Every diocese is obliged by Canon Law and by the Pontifical Commission for the Cultural Heritage of the Church, to maintain an archive. The Diocesan Archive ensures that all records generated by the Bishop and his administration, are “preserved [boxed and listed], transmitted, renewed and appreciated because they represent the most direct connection with the heritage of the Church Community.
The Archives of the Catholic Diocese of Christchurch had its beginnings in a collection of material from the time of its first Bishop, Bishop Grimes. This collection contained everything, from his diaries to his lantern slides, his letters to his bus tickets — everything that passed over his desk, in both directions.

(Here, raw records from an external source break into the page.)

Computed values

optB88-vdW predicts that Ag1 Cu1 in P6_3/mmc, no. 194 (remark: without LO-TO splitting) has a highest-frequency Γ mode without LO–TO splitting of 284 1/cm.

DFT (LDA) predicts that Zn3Al in Pm-3m has a lowest zone-center optical phonon frequency (negative if imaginary) of 104.4 1/cm.

r2SCAN+D3(BJ) predicts that O2 Sc1 in P-1, no. 2 (+3% strain along the [001] axis, no transverse cell relaxation) has an electronic density of states near the Fermi level (within about 0.2 eV) of 0.314 states/eV per atom, a strain energy E_s of 6.603 meV per atom and a uniaxial stress (+ tensile, − compressive) of 6.227 GPa.

DFT (r2SCAN) gives Cs2ThCl4IBr in Cm a formation energy from the elements of -2.33 eV/atom.

r2SCAN+D3(BJ) predicts that Al7 In1 N5 P3 in Pm, no. 6 has a directional harmonic mean hole mass ⟨1/m_h*⟩⁻¹ of 0.485 m0.

HSE12s+SOC gives Ag1 Cu2 Pt1 in P4mm, no. 99 a calculated band-gap energy of 0.00 eV.

HISS gives F6 Li1 Rb1 Zn1 in P312, no. 149 (remark: doubtful: a missing or small moment may come from starting with too little spin, or none) a calculated band-gap energy of 0.00 eV.

hybrid DFT (HSE06) predicts that Hf2AlSi2 in Immm (-1.6% biaxial strain in the (010) plane) has a volume per atom of 16.4 Å^3/atom.

DFT (PBEsol) gives Ba2 Cu1 Si1 in R3m, no. 160 an electronic density of states near the Fermi level (within about 0.2 eV) of 0.774 states/eV per atom, an average Fermi velocity of 3.104 10⁵ m/s, a Hill-averaged shear modulus G_H of 5.90 GPa, a Young's modulus (Voigt–Reuss–Hill average) of 15.35 GPa, an elastic constant C11 of 32.03 GPa and an elastic constant C12 of -1.21 GPa.

HSE06+D3(BJ) predicts that InGaS2Se in Cmc21 (-2.25% uniaxial strain along [010]) (remark: without LO-TO splitting) has a highest-frequency Γ mode without LO–TO splitting of 401 1/cm.

SevenNet-0+D3(BJ) (machine-learned potential) gives O5 Se1 Ti3 in P31m, no. 157 a lowest zone-center optical phonon frequency (negative if imaginary) of 73.61 1/cm.

DFT (r2SCAN) gives thortveitite (Sc2Si2O7) in C2/m (+0.5% uniaxial strain along [001]) a length of lattice vector a of 6.506 Å, a unit cell dimension b of 8.482 Å, a lattice constant c of 4.712 Å, a density of 3.381 g/cm³, an average nearest-neighbor distance of 1.709 Å and a shortest Si–X distance (X in the first shell) of 1.611 Å. Measurements on Sc2Si2O7 (C2/m) find a = 6.503, b = 8.498, c = 4.682 Å (structure refinement, on the paper's own axes). Measurements on unstrained Sc2Si2O7 (C2/m) find a density of 3.39 g/cm³.

DFT (r2SCAN) predicts that chalcopyrite MgGeP2 has a length of lattice vector a of 5.765 Å, a lattice constant c of 10.62 Å, a density of 2.991 g/cm³, an average nearest-neighbor distance of 2.384 Å and a mean bond length at the P site for 4-fold coordination of 2.436 Å. As measured, MgGeP2 (sphalerite, F-43m) has a density of 2.92 g/cm³ (298 K, X-ray).

hybrid DFT (HSE06) predicts that In1 Mg5 Pd1 in P4/mmm, no. 123 has a calculated band-gap energy of 0.00 eV.

PET-MAD-S 1.6 (machine-learned potential) predicts that Al1 In1 Sb2 in P3m1, no. 156 ((11-20) in-plane biaxial strain of +4.5%, no out-of-plane cell relaxation) has a strain energy E_s of 41.42 meV per atom and a mean in-plane stress (negative in compression) of 4.212 GPa.

DFT (r2SCAN) gives LuMo5 in P4/mmm (on the lattice of LaMo5) an electronic density of states near the Fermi level (within about 0.2 eV) of 0.837 states/eV per atom.

PET-OMat-S (machine-learned potential) gives Ge1 Zr2 in I4/mcm, no. 140 a formation energy from the elements of -0.73 eV/atom.

HISS gives In6P2As3Sb in P-4m2 a volume per atom of 27.9 Å^3/atom.

HSEsol gives Ir1 Pt10 Rh1 in I4/mmm, no. 139 (pressurized to 4.5 GPa) a volume per atom of 14.4 Å^3/atom.

DFT (PBEsol) gives Be1 C1 N2 in I-42d, no. 122 a formation energy from the elements of -0.49 eV/atom.

mBEEF predicts that Ca1 Ir1 Rh3 Y1 in R3m, no. 160 has a volume per atom of 17.4 Å^3/atom.

SG4 gives CdMg3S4 in Pmm2 a volume per atom of 23.0 Å^3/atom.

r2SCAN+D3(BJ)-ATM predicts that Cu1 Li1 Mg2 O8 V2 in Amm2, no. 38 has a static dielectric constant ε_0 of 9.8.

HISS predicts that LuNbO4 in C2/m has a calculated band-gap energy of 5.66 eV.

vdW-DF3-opt1 gives Be2 P4 Si1 Sn1 in I-4, no. 82 (biaxially strained by +3% in the (001) plane) a calculated minimum direct energy gap of 1.213 eV.

DFT (PBEsol) predicts that CaHfNbIr2 in I-4m2 has a ρλ figure of merit for basal-plane transport of 19.69 10⁻¹⁶ Ω m², an out-of-plane (c-axis) ρλ product of 17.13 10⁻¹⁶ Ω m², a Poisson's ratio (Voigt–Reuss–Hill average) of 0.358, a polycrystalline longitudinal sound velocity of 4.338 km/s, an isotropic aggregate V_S of 2.039 km/s and a θ_D from elastic constants of 248.3 K.

PBEsol+D3(BJ) predicts that Te in P3121 (-1% uniaxial strain along [0001]) (remark: doubtful: it relaxed to a cell whose proportions differ from the given one's by over 8%) has a calculated band-gap energy of 0.00 eV. As measured, unstrained Te (P3221) has a band gap of 0.33 eV.

DFT (r2SCAN) predicts that Cu2 Ge1 Hg1 Se2 Te2 in Fmm2, no. 42 (biaxially strained by +1.6% in the (010) plane) has a volume per atom of 26.5 Å^3/atom.

SOGGA11 predicts that GaIn4P2As3 in Imm2 has a volume per atom of 26.6 Å^3/atom.

LMBJ predicts that Mg1 O2 Zn1 in P-3m1, no. 164 (ε_[0001] = +1%, uniaxial) has a calculated band-gap energy of 3.89 eV. Measurements on Mg1 O2 Zn1 (alloy, P63mc) find a band gap of 4.5 eV (film).

DFT (PBEsol) predicts that O3 Rb1 in P2_1, no. 4 has an electronic density of states near the Fermi level (within about 0.2 eV) of 0.949 states/eV per atom.

DFT (r2SCAN) predicts that AlB3As4 in R3m (at 10 GPa) (remark: without LO-TO splitting) has a highest-frequency Γ mode without LO–TO splitting of 734 1/cm.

The Diocesan Archives has remained at its core the material the Bishop of the day has dealt with.
For more information on our Archives please contact the office on 03 353 0752 or email email@example.com
what we hold
The Catholic Diocese of Christchurch Archives has remained at its core the material the Bishop of the day has dealt with. There are many significant areas within the Christchurch Diocesan Archives relating to the building of the Cathedral of the Blessed Sacrament and to its later reorganization, to parishes, schools, buildings, events and organizations.
A significant collection of photographs is held, catalogued by a dedicated group of volunteers who continue to index and make the archives accessible.
There is a growing collection of objects — everything from presentation trowels and keys to sports trophies, artworks and medals.
And finally, we hold an extensive reference library, which compliments the Archives collection and helps staff and researchers contextualize the extant archives. To follow is a small taster of the type of items we hold at the Archives:
Letter from Francis Petre, architect, to Bishop Grimes suggesting an alternative design for the Cathedral of the Blessed Sacrament 6 February 1899
Diary of Bishop Grimes 1911
During the consecration of a Bishop two ornamental loaves of bread and two small ornamental barrels of wine are used, decorated two with silver and two with gold, bearing the escutcheons of the Consecrator and of the Bishop-elect. These were used in the consecration of Bishop Ashby 1964.